“A voice of awful Answer, scarce discern’d
From which to Aspiration whose return’d
They scarcely knew; as when some Man apart
Answers aloud the Question in his Heart—
‘The Sun of my Perfection is a Glass
Wherein from Seeing into Being pass
All who, reflecting as reflected see
Themselves in Me, and Me in Them; not Me,
But all of Me that a contracted Eye
Is comprehensive of Infinity:
Nor yet Themselves: no Selves, but of the All
Fractions, from which they split and whither fall,
As water lifted from the Deep, again
Falls back as individual Drops of Rain
Then melts into the Universal Main. …
Come you lost Atoms to your Center draw,
and be the Eternal Mirror that you saw:
Rays that have wander’d into Darkness wide
Return, and back into your Sun subside.’”
~Farid ud-Din Attar
Calling the sun perfect seems like opinion, but it isn’t. This is not a reference to the physical sun, but to the spiritual one. What this poet calls the “Sun of my Perfection,” is the Sun of Righteousness. It is perfect as all things of pure spirit are perfect. It is that sun which has awakened this poet and inspired his great work titled The Conference of the Birds.
Looking Glass in the Sun
When Attar says that this perfect sun is “a glass,” he means a looking glass or mirror. In what way is the sun a mirror? In two ways, actually.
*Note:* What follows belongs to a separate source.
First-principles data

HSE06 predicts that AuMgBa (P31m, No. 157) has a N(E) within ~0.4 eV of E_F of 0.593 states/eV per atom. HSE03 predicts that a Zr-for-Sc substitution in MgZn2-type Tc₂Sc (1-in-12 replacement) has a N(E) within ~0.4 eV of E_F of 0.677 states/eV per atom. PBEsol predicts that a Ni-for-Cr substitution in GaCr₂N (P6₃/mmc, No. 194) (1-in-16 replacement) (remark: doubtful: the cells may be in different spin or electronic states, so their differences needn't come from the stated change) has a N(E) within ~0.4 eV of E_F of 0.795 states/eV per atom, a degree of spin polarisation around E_F of 10.91 %, a M_tot per cell of 7.451 μ_B and a largest local magnetic moment (spin contribution) of 1.260 μ_B. r2SCAN gives a neutral Ga-on-Ru antisite in Ru2PtGa3 (P4/mmm) (24-atom cell) a N(E) within ~0.4 eV of E_F of 0.290 states/eV per atom. r2SCAN+D3(BJ) predicts that a S-for-P substitution in AsP (R3̄m, No. 166) (1-in-26 replacement) has a N(E) within ~0.4 eV of E_F of 0.177 states/eV per atom. AM05 predicts that Rh₅NiMg₅P (C2/m, No. 12) (close dopant pair) has a N(E) within ~0.4 eV of E_F of 0.335 states/eV per atom. HISS predicts that a neutral H interstitial defect in Al₂TiHf (P4/mmm, No. 123) (32 atoms/cell) has a N(E) within ~0.4 eV of E_F of 0.430 states/eV per atom. HISS gives a neutral Al vacancy (site 2 of 2) in Al₃Y₉N₂ (P3̄m1, No. 164) (28 atoms/cell) a N(E) within ~0.4 eV of E_F of 0.628 states/eV per atom. r2SCAN gives a Zn-for-Cu substitution in BiCuAu₅ (P4/mmm, No. 123) (1-in-4 replacement) a N(E) within ~0.4 eV of E_F of 0.345 states/eV per atom. OFR2 predicts that a neutral H interstitial in Li2WF6 (P-31m) (27-atom cell) (remark: doubtful: the average over energy may be far from the value at the Fermi level itself, and can even change the other way) has a N(E) within ~0.4 eV of E_F of 0.855 states/eV per atom. r2SCAN predicts that YRu2Ga2C (P4/mmm) has a N(E) within ~0.4 eV of E_F of 0.420 states/eV per atom. HSE06 predicts that AlCo₂Si₂ (P3̄m1, No. 164) has a N(E) within ~0.4 eV of E_F of 0.235 states/eV per atom. LDA gives a Mg-for-Ca substitution in Cu₂CaO₃ (Pmmn, No. 59) (1-in-8 replacement) a N(E) within ~0.4 eV of E_F of 0.280 states/eV per atom. r2SCAN+D3(BJ) predicts that Sn₈AuAg₂₃ (P4/mmm, No. 123) (remark: doubtful) has a N(E) within ~0.4 eV of E_F of 0.275 states/eV per atom. r2SCAN+D3(BJ)+SOC gives YPdGa2 (Cmcm) a N(E) within ~0.4 eV of E_F of 0.386 states/eV per atom. PBEsol gives Pd₃Co₁₁ (P3m1, No. 156) a N(E) within ~0.4 eV of E_F of 0.942 states/eV per atom, a degree of spin polarisation around E_F of -54.79 % and a largest local magnetic moment (spin contribution) of 1.783 μ_B.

The sun—both physical and spiritual—receives our thoughts, amplifies them, and sends them back toward Earth and the rest of the solar system. If the majority of us are sending negative, angry, violent thought toward the two suns, what they reflect back is much the same. This reflected thought results in storms, droughts, floods, earthquakes, and other signs of imbalance.
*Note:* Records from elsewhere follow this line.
{"formula": "(101) surface of α-cristobalite SiO2 with a single-silanol density of 4.9 nm⁻²", "case": "Y atom (in Cl3H2HfO2Y; bonded to 2 O, and to 4 O of the surface) of the adsorbed product of the step Y-O-H* + HfCl4 → Y-O-HfCl3* + HCl (earlier: YCp3 binds at O-H and loses Cp as CpH, then H2O replaces the grafted group's Cp with OH, releasing CpH (twice)), adsorption density 0.61 nm⁻²", "xc": "PBEsol ΔSCF on r²SCAN+rVV10 geometries", "remark": "its lab check passed, but had no case like this; one OH had gained or lost an atom beforehand, which the equation doesn't show; its calibration, in a metal, may not carry over; the product may have lower forms; less sure for a transition metal in a compound", "Y 3d5/2 XPS peak position on a binding-energy scale zeroed at the adsorbate-free surface's vacuum level and calibrated with one measured line [eV]": 163.30}
{"formula": "gaseous tris(methylcyclopentadienyl)yttrium (Y(MeCp)3)", "case": "Y atom (bonded to 15 C), isolated molecule", "xc": "r²SCAN ΔSCF on r²SCAN+rVV10 geometries", "remark": "its lab check passed, but lacked some of these elements; its calibration, in a metal, may not carry over; less sure for a transition metal in a compound", "EB(Y 3d5/2) (E_vac = 0, calibrated to one experimental line) [eV]": 162.35}
{"formula": "fluorinated bixbyite-type Y2O3(111) with 3.1 F atoms/nm² in bridge sites", "case": "surface Y atom (bonded to 4 O and 2 F; 1.0 Å below the surface's top heavy atom; one of 3 alike)", "xc": "PBEsol ΔSCF on r²SCAN+rVV10 geometries", "remark": "its lab check passed, but had no case like this; its calibration, in a metal, may not carry over; less sure for a transition metal in a compound", "EB(Y 3d5/2) (E_vac = 0, calibrated to one experimental line) [eV]": 161.55}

Computed values

Formula, Space group, Case, Functional, Remark, Result, experimental value
GaN4ScY2, #12, "neutral Y monovacancy, 32-atom supercell, referenced to the pure elements", DFT-r2SCAN, -, defect formation energy 8.22 eV, -
CsRbCu2F6, I422, -, PBEsol+DMFT, -, largest lasting moment of a d shell in the paramagnet 0.955 μB; largest instantaneous moment of a d shell 0.981 μB, -
changchengite (BiIrS), -, -, DFT-PBEsol, -, bulk modulus 146 GPa, -
elemental sulfur, #145, "Pt at a substitutional site (site 1 of 2), 1 in every 27 substituted", HSE06+D3(BJ), -, calculated widest gap near the Fermi level 2.365 eV; calculated gap between filled and empty levels 2.365 eV, "undoped S (orthorhombic, Fddd): band gap = 2.6 eV"
B1 yttrium monoselenide, -, -, DFT (LDA), -, density of states within about 0.4 eV of the Fermi level 0.519 states/eV per atom, -
Mo3ReS4Se4, #44, -, DFT-HSE06, -, density of states within about 0.4 eV of the Fermi level 0.181 states/eV per atom, -
Ir4La2SbSn3, #115, "neutral interstitial O atom, cell size N_atoms = 30", DFT-r2SCAN, -, density of states within about 0.4 eV of the Fermi level 0.417 states/eV per atom, -
IrLaZn (11-20) surface, #187, 4.3 Å thick film, GAM, -, work function 2.91 eV, -
hexagonal gallium monotelluride, #194, "Pd-for-Ga substitution, 1 in every 16 substituted", HSE06+D3(BJ), doubtful: it includes the strain energy of another functional's geometry, substitution energy 1.34 eV, -
Al2BAs3, I-4m2, "Ga substituting for B, 1 in 5", revTPSS, doubtful: it includes the strain energy of another functional's geometry, substitution energy -2.04 eV, -
As2PtY2, -, "slab model of the (11-20) surface, ≈8-Å-thick layer with the outermost Pt substituted by Ni, indices in the ordered crystal's lattice basis", DFT-PBEsol, -, mean distance to the nearest neighbour 2.584 Å; height between the outermost atoms 6.554 Å; distance from a replaced site to the nearest atom of the rest of the film 2.381 Å, -
N4TaTi7, #12, far configuration, DFT-HSE06, doubtful: it includes the strain energy of another functional's geometry, interaction energy of the pair (negative for attraction) 0.095 eV, -
CaCoNiSi2 (100) surface, #119, 3.9 Å thick film, DFT-PBEsol, -, surface energy 1.71 J/m2, -
A15 Nb3Pt, #223, "Pd-for-Nb substitution, 1 in every 24 substituted", DFT-PBEsol, -, substitution energy -0.17 eV, -
Co2TaTe3, #11, -, r2SCAN+rVV10, -, density of states within about 0.4 eV of the Fermi level 0.439 states/eV per atom; spin polarisation near the Fermi level -44.78 %; largest spin moment on one atom 1.596 μB, -
AsCu3S4, #215, "neutral As antisite on the S site, cell size N_atoms = 32", r2SCAN+SOC, -, density of states within about 0.4 eV of the Fermi level 0.388 states/eV per atom, -
Ge6Se5S, Imm2, -, DFT (LDA), doubtful: it includes the strain energy of another functional's geometry, energy of formation -0.20 eV/atom, -
Cs2TaSI5, I4mm, "P substituting for S, 1 in 4", DFT-r2SCAN, -, substitution energy 2.91 eV, -
TaMoAs2, P-3m1, -, DFT-r2SCAN, -, density of states within about 0.2 eV of the Fermi level 0.411 states/eV per atom; mean Fermi velocity 4.574 10⁵ m/s, -
Ge4Ir, #152, "Ru-for-Ir substitution, 1 in every 6 substituted", DFT-HSE06, -, substitution energy 0.38 eV, -
HgMg2Se5Zn2, #119, -, DFT-PBEsol, -, elastic Debye temperature 219.3 K, -
CoMnO4, #12, "2D sheet, thickness 1 layer", rVV10, -, net moment 0.64 μB/atom, -
Au2CuTi, #123, -, EAM (force field), doubtful: it relaxed to a cell whose proportions differ from the given one's by over 8%; without LO-TO splitting, top optical phonon 212 cm-1, -
HgMg6Se6Te2Zn, #8, -, DFT-HSE06, -, density 4.242 g/cm³; mean distance to the nearest neighbour 2.573 Å; lattice constant a 13.94 Å; lattice constant b 8.630 Å; lattice constant c 10.18 Å; β of the conventional cell 133.1 °, -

On the other hand, when we transmit thoughts of love, peace, and harmony, the suns reflect balance, live, and abundance to us.
The second way in which the sun acts as a mirror applies almost exclusively to that spiritual sun, or perfect sun. When our spiritual faculties are awakened by the Light of that sun, we began to see ourselves with greater clarity. We see ourselves as we really are. We see ourselves as we are meant to be. So in a sense, this perfect sun reflects reality to us. The reality of the spiritual worlds which few see when trapped in the worlds of matter.
The drops that are as “water lifted from the Deep,” that fall back as individual drops of rain are the souls of me and women who have been awakened by the light of that perfect sun. When they go deeply within that sun, and then return, they become full realized individuals. Yet, the poet says, they melt into the “Universal Main.” This is not a contradiction. While some says that individuality is lost when you become universal, like an individual drop of rain that falls into the sea, it isn’t true. For the spiritually awakened, it is possible to become universal and still be an individual, just as the grains of sand on a beach remain individuals, yet still part of the beach.
When the poet mentions “lost atoms,” and “rays that have wander’d into darkness,” he is using allegory. The lost atom are us. So are the rays that have wandered away from the light and into darkness. Or more accurately, our ancestors many generations ago are the ones who wandered from the light. As the poet says, it is time for us to go back to the “center”. By that, he means we must return to our origins in spiritual worlds. We must transform ourselves and our world using the light from that perfect sun.